A coalition of voting rights groups on Friday sued a federal elections official who decided that residents of Alabama, Kansas and Georgia can no longer register to vote using a national form without providing proof of U.S. citizenship. The 224-page complaint filed in federal court, also named in the suit the U.S. Election Assistance Commission. It was brought by the League of Women Voters, Project Vote, the Georgia State Conference of the NAACP and others. Their complaint contends the action by executive director Brian Newby will hurt voter registration drives and deprive eligible voters of the right to vote in the presidential primary elections. It seeks a court order immediately blocking the changes to the federal voter registration form. “Voters should not have to face an obstacle course to participate and vote,” Elisabeth MacNamara, president of the League of Women Voters of the United States said in a news release.

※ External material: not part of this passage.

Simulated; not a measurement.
{"formula": "GeSb4Te4", "space_group": "P-3m1", "property": "relaxed structure and formation energy", "method": {"name": "r²SCAN+rVV10", "program": "dft", "known_error": "On layered crystals in our tests, it missed measured formation enthalpies by 0.08 eV per atom and volumes by 1.9% on average. Its competing phases and elements may have used any of our builds. Put on one zero, their energies agreed within 0.13 meV per atom in nine of ten, but about one magnetic run in fifty ended in another state."}, "notes": ["The values with spin–orbit coupling rest on a further run, with no atom moved. All the others leave it out.", "The hull is built from a list of measured and predicted phases of these elements, in the same method. Most of those were relaxed by a learned potential and then loosely by DFT, which in a few left the potential's cell as it was.", "A label such as Sb1 counts that element's sites, in the structure's order.", "The formation energy is relative to diamond Ge, rhombohedral Sb and trigonal Te.", "Our list of phases has no other structure of this formula, so none was compared.", "The relaxed crystal is itself among the listed phases, one from the Materials Project."], "caution": "Some of these results are doubtful; see the notes after them.", "structure": {"cell": {"a": 4.278, "c": 17.508}, "sites": [["Ge", "1a", 0, 0, 0], ["Sb", "2d", "1/3", "2/3", 0.2088], ["Sb", "2d", "1/3", "2/3", 0.5439], ["Te", "2c", 0, 0, 0.306], ["Te", "2d", "1/3", "2/3", 0.9049]], "relaxed_in": "r²SCAN+rVV10", "before_relaxation": {"source": "a calculated one from the Materials Project", "space_group": "P-3m1", "cell": {"a": 4.334, "c": 17.367}, "sites": [["Ge", "1a", 0, 0, 0], ["Sb", "2d", "1/3", "2/3", 0.2142], ["Sb", "2d", "1/3", "2/3", 0.5445], ["Te", "2c", 0, 0, 0.3128], ["Te", "2d", "1/3", "2/3", 0.9018]]}}, "values": {"formation_energy_eV_per_atom": -0.074, "energy_above_hull_meV_per_atom": 23, "cohesive_energy_eV_per_atom": 2.88, "band_gap_eV": 0.0, "states_at_fermi_level_per_eV_per_atom": 0.03, "unenhanced_sommerfeld_coefficient_mJ_per_K2_per_mol_of_atoms": 0.08, "density_g_per_cm3": 6.4, "volume_Å3_per_atom": 30.83, "magnetic_order": "none", "formation_energy_with_spin_orbit_eV_per_atom": -0.068, "band_gap_with_spin_orbit_eV": 0.0, "states_at_fermi_level_with_spin_orbit_per_eV_per_atom": 0.017, "dimensions_of_bonding": 2, "is_polar": false, "nearest_neighbours_Å": {"Sb–Sb": 2.91, "Ge–Te": 2.98, "Sb–Te": 3.0}, "neighbours": {"Ge": "6 Te at 2.98 Å [GeTe₆ octahedron]", "Sb1": "6 Te (3 at 3.00 and 3 at 3.17 Å) [SbTe₆ octahedron, angles 85 to 92°]", "Sb2": "3 Sb at 2.91 Å and 3 Te at 3.61 Å", "Te1": "6 Sb (3 at 3.00 and 3 at 3.61 Å)", "Te2": "3 Ge at 2.98 Å and 3 Sb at 3.17 Å"}, "lowest_mixture_of_other_formulas": [{"formula": "Sb8Te9", "space_group": "R-3m", "share_of_atoms": 0.84, "formation_energy_eV_per_atom": -0.115}, {"formula": "Ge", "share_of_atoms": 0.111}, {"formula": "Sb", "share_of_atoms": 0.049}], "energy_above_that_mixture_meV_per_atom": 23}, "measured": ["Measured on GeSb4Te4 (trigonal): density 6.507 g/cm³ (calculated from X-ray cell)."], "notes_on_the_results": {"notes": ["DFT reaches this structure both by itself and after a learned potential has taken the relaxation's first steps. No distortion of lower symmetry was looked for, except any that an order of spins or orbitals brings, so the crystal may be unstable against one.", "The states at the Fermi level are averaged over about 0.1 eV. Its bands overlap so little that this average may be what gives it most of them, so they and the Sommerfeld coefficient are only rough.", "Through its 6 Te, Ge shares edges with 6 Ge and 6 Sb, and corners with 6 Sb. Through its 6 Te, Sb1 shares edges with 3 Ge and 9 Sb, and corners with 3 Ge and 3 Sb (Sb–Te–Sb 168°). Through its 3 Te, Sb2 shares edges with 3 Sb, and corners with 9 Sb (Sb–Te–Sb 73 to 168°).", "The strongest bonds, judged by their lengths, form layers, and the shortest contact between those is Sb–Te at 3.61 Å.", "No moments survive from a start with parallel spins.", "It has no gap, as the valence and conduction bands overlap, by at least 0.07 eV.", "With spin–orbit coupling any gap is at most 0.04 eV.", "Its bands, in r²SCAN+rVV10, touch or overlap only slightly, and that functional can close a real gap."]}, "run_times": {"relaxation_and_ground_state": ["The learned potential PET-MAD, first guess at the structure, which DFT may not use (9 atoms): 11 s on 4 vCPUs (AMD EPYC).", "r²SCAN+rVV10 single point, 4 runs (9 atoms): from 7 s (36 k-points, spin-polarised) to 13 s (144 k-points, spin-polarised, light settings) on 4 vCPUs (AMD EPYC), summing to 43 s.", "r²SCAN+rVV10 relaxation, 2 runs (9 atoms): 10 s (441 k-points, 4 steps) and 17 s (162 k-points, 9 steps) on 16 vCPUs (AMD EPYC).", "r²SCAN+rVV10 relaxation (9 atoms, 72 k-points, 6 steps): 19 s on 4 vCPUs (AMD EPYC).", "r²SCAN+rVV10 single point with band energies, 4 runs (9 atoms, 225 k-points): from 8 s (bands at 53 k-points) to 22 s (bands at 309 k-points) on 16 vCPUs (AMD EPYC), summing to 48 s.", "r²SCAN+rVV10 single point with density of states (9 atoms, 98 k-points, 784-point k-mesh for the density of states): 11 s on 16 vCPUs (AMD EPYC).", "r²SCAN+rVV10+SOC single point with density of states (9 atoms, 98 k-points, 784-point k-mesh for the density of states): 83 s on 16 vCPUs (AMD EPYC).", "r²SCAN+rVV10+SOC single point with band energies, 2 runs (9 atoms, 98 k-points): 11 s (bands at 11 k-points) and 18 s (with a search for the band edges over many further k-points) on 16 vCPUs (AMD EPYC).", "Together these used 58 vCPU-minutes."]}}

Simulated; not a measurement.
{"series": "Thermal ALD from TiF4 and Al(CH3)3", "what_changes": "the film or its face", "about": "These values are gathered from the members' own records, and the series may have further members that aren't given here. A pair of members is compared in the methods that have both. The methods disagree on it if two put it in opposite orders, each by more than any stated margin, and it's otherwise too close to tell if one is within that margin. Signs are counted likewise. A percentage is null where the mean size is within the margin. Agreement between methods doesn't show that they're right.", "quantities": [{"quantity": "the width of the film's window of self-limited growth up to 400 °C, in K (25 for each temperature in it)", "methods_and_checks": ["Our own mean-field simulations of thermal ALD on one face of the film, every 25 °C from 50 to 650 °C, with rate constants from plane-wave DFT: rev-vdW-DF2's structures and vibrations, and each functional's single points. Doses are 10 Pa of the precursor for 2 s and 100 Pa of each co-reactant for 10 s. optB88-vdW is close kin to rev-vdW-DF2, and RPBE has no dispersion, which can give a molecule a false barrier to landing. The model has only the film's own surface and buries free carbon only where a quantity says so, so it can miss the decomposition that ends a real window. It assumes that by-products never return, so that an uphill cycle can run, that a dose of Si or B limits itself, and that just one layer of a compound film can react in a cycle, and mixes freely. It also assumes that H and a co-reactant's own species don't crowd the precursor's, though in DFT's layers they do. Many windows rest on that, so a note gives rev-vdW-DF2's value with shared crowding where it differs. Each cycle has its own list of steps, whose choice can change a carbon-bearing precursor's growth hundreds of times, and decide whether there is any. A full layer can jam, since a step's products need their whole size in it, which can give a false lack of growth. Growth can be very sensitive to those sizes: making one residue 7% smaller cut one cycle's a hundredfold, and giving fragments that differ only in H their own sizes, in place of one, moved some onsets by over 200 K, in several functionals alike. Growth counts as the film's where it's near its composition, the precursor doesn't go on depositing with its residues, and no one foreign solid stays favoured, with over one atom a nm² of its foreign elements on the face, through all the doses (in unlimited growth, the precursor's). One usually is after some dose, so a real film may be impure. All four functionals put every checked deposition from a halide, a carbonyl or RuO4 too far uphill, by about half of its enthalpy's mean size, so a lack of growth, or etching, may be false even where they agree. This model missed our pass mark against published processes (70% of each outcome right, and temperatures within 50 K, better than guessing their median and 75% in order). So did an earlier version, whose cases guided its changes. It ran at its own doses, on flat faces, and is fitted to no case, but wasn't built blind to any. Growth counted, self-limited or not, at any temperature that the paper tried, unless one foreign solid stayed favoured. The figures are rev-vdW-DF2's. Its new cases are too few for a pass. Of 6 processes that grew the metal, it grew it in 3, but all of those are just old cases with one more dose. In 6 that grew an oxide or a nitride, it grew no metal, but nothing else either. For 7 precursors, its temperatures of decomposition were a mean 226 K from the published ones (43% of the absolute temperature; +162 K with its sign), or 123 K (24%; +37 K) if their carbon can become graphite, against 85 K for guessing their median. Many of the published ones are only upper bounds, and one is disputed. On the old cases, which are no test of the changes, it grew the metal in 19 of the 24 that did (RPBE in 4, and rev-vdW-DF2 in 1 if every adsorbate crowds every other), and wrongly in 3 of the 11 that didn't. It was off by 78 K (16%; +58 K) in 18 lowest reported temperatures of growth, against 47 K for guessing, and by 267 K (50%; +255 K) in 8 of decomposition, or 126 K (24%; +37 K) with graphite, against 86 K. Temperatures outside 50 to 650 °C count as those ends, and without graphite 9 of the 15 precursors didn't decompose below 650 °C. Most of the processes that grew the metal burn the ligands of Ru, Rh or Ir, and none confirms the model's growth from a chloride, or of a silicide or an aluminide."], "members": [{"member": "Al₃Ti(110)", "note": "AlF or AlF3 or TiF3 leaves as fast as its vapour pressure in the model allows at 275 to 300 and 375 °C in rev-vdW-DF2; 375 to 425 and 500 °C in r²SCAN+rVV10; 300 to 350 °C in optB88-vdW; 150 °C in RPBE. That rate is an upper bound, and the pressure can be several powers of ten off, so any etching, onset or end of growth there is unsure. Near or below the simulated amounts of C*, DFT's layers rebuild the face or react, so their saturation is unsure, and a real face may go on reacting.", "rev-vdW-DF2": 0.0, "r²SCAN+rVV10": 0.0, "optB88-vdW": 0.0, "RPBE": 0.0}, {"member": "γ-TiAl(110)", "note": "AlF or AlF3 or TiF3 leaves as fast as its vapour pressure in the model allows at 275 to 300 and 375 °C in rev-vdW-DF2; 375 to 450 and 500 °C in r²SCAN+rVV10; 325 to 350 °C in optB88-vdW. That rate is an upper bound, and the pressure can be several powers of ten off, so any etching, onset or end of growth there is unsure. Up to 400 °C the film is etched as TiF3 in only some functionals (300 to 400 °C in RPBE), so that may be their error. At 300 °C that gas's vapour pressure is about 1e-5 Pa in rev-vdW-DF2, 1e-8 Pa in r²SCAN+rVV10, 1e-6 Pa in optB88-vdW and 1e3 Pa in RPBE. Near or below the simulated amounts of C*, DFT's layers rebuild the face or react, so their saturation is unsure, and a real face may go on reacting.", "rev-vdW-DF2": 0.0, "r²SCAN+rVV10": 0.0, "optB88-vdW": 0.0, "RPBE": 0.0}], "agreement": {"margin": 25.0, "all methods but RPBE": {"on_each_member's_sign": {"agree": 0, "disagree": 0, "too_close_to_tell": 2}, "on_each_pair's_order": {"agree": 0, "disagree": 0, "too_close_to_tell": 1}}, "all methods": {"on_each_member's_sign": {"agree": 0, "disagree": 0, "too_close_to_tell": 2}, "on_each_pair's_order": {"agree": 0, "disagree": 0, "too_close_to_tell": 1}}, "r²SCAN+rVV10 against rev-vdW-DF2": {"on_each_member's_sign": {"agree": 0, "disagree": 0, "too_close_to_tell": 2}, "on_each_pair's_order": {"agree": 0, "disagree": 0, "too_close_to_tell": 1}, "mean_difference": 0.0, "mean_absolute_difference_as_percent_of_the_mean_size": null, "mean_absolute_difference_in_changes_between_members_as_percent_of_their_mean_size": null}, "optB88-vdW against rev-vdW-DF2": {"on_each_member's_sign": {"agree": 0, "disagree": 0, "too_close_to_tell": 2}, "on_each_pair's_order": {"agree": 0, "disagree": 0, "too_close_to_tell": 1}, "mean_difference": 0.0, "mean_absolute_difference_as_percent_of_the_mean_size": null, "mean_absolute_difference_in_changes_between_members_as_percent_of_their_mean_size": null}, "RPBE against rev-vdW-DF2": {"on_each_member's_sign": {"agree": 0, "disagree": 0, "too_close_to_tell": 2}, "on_each_pair's_order": {"agree": 0, "disagree": 0, "too_close_to_tell": 1}, "mean_difference": 0.0, "mean_absolute_difference_as_percent_of_the_mean_size": null, "mean_absolute_difference_in_changes_between_members_as_percent_of_their_mean_size": null}}}]}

Newby did not return an after-hours phone message left Friday at his office, and the commission’s spokesman did not immediately respond to an email seeking comment on the lawsuit.
But Newby, who took the job in November, has said he was within his authority and believed he did not have the discretion to decide which state instructions were ok and which were not.
Newby sent letters dated Jan. 29 to the three states that had requested the change, and the new instructions were immediately posted on the agency’s website. Under the new rules, any resident in those states who registers to vote using the federal form must show citizenship documentation — such as a birth certificate, naturalization papers or passport. In other states, no such documentation is needed to register. Voters need only sign a sworn statement.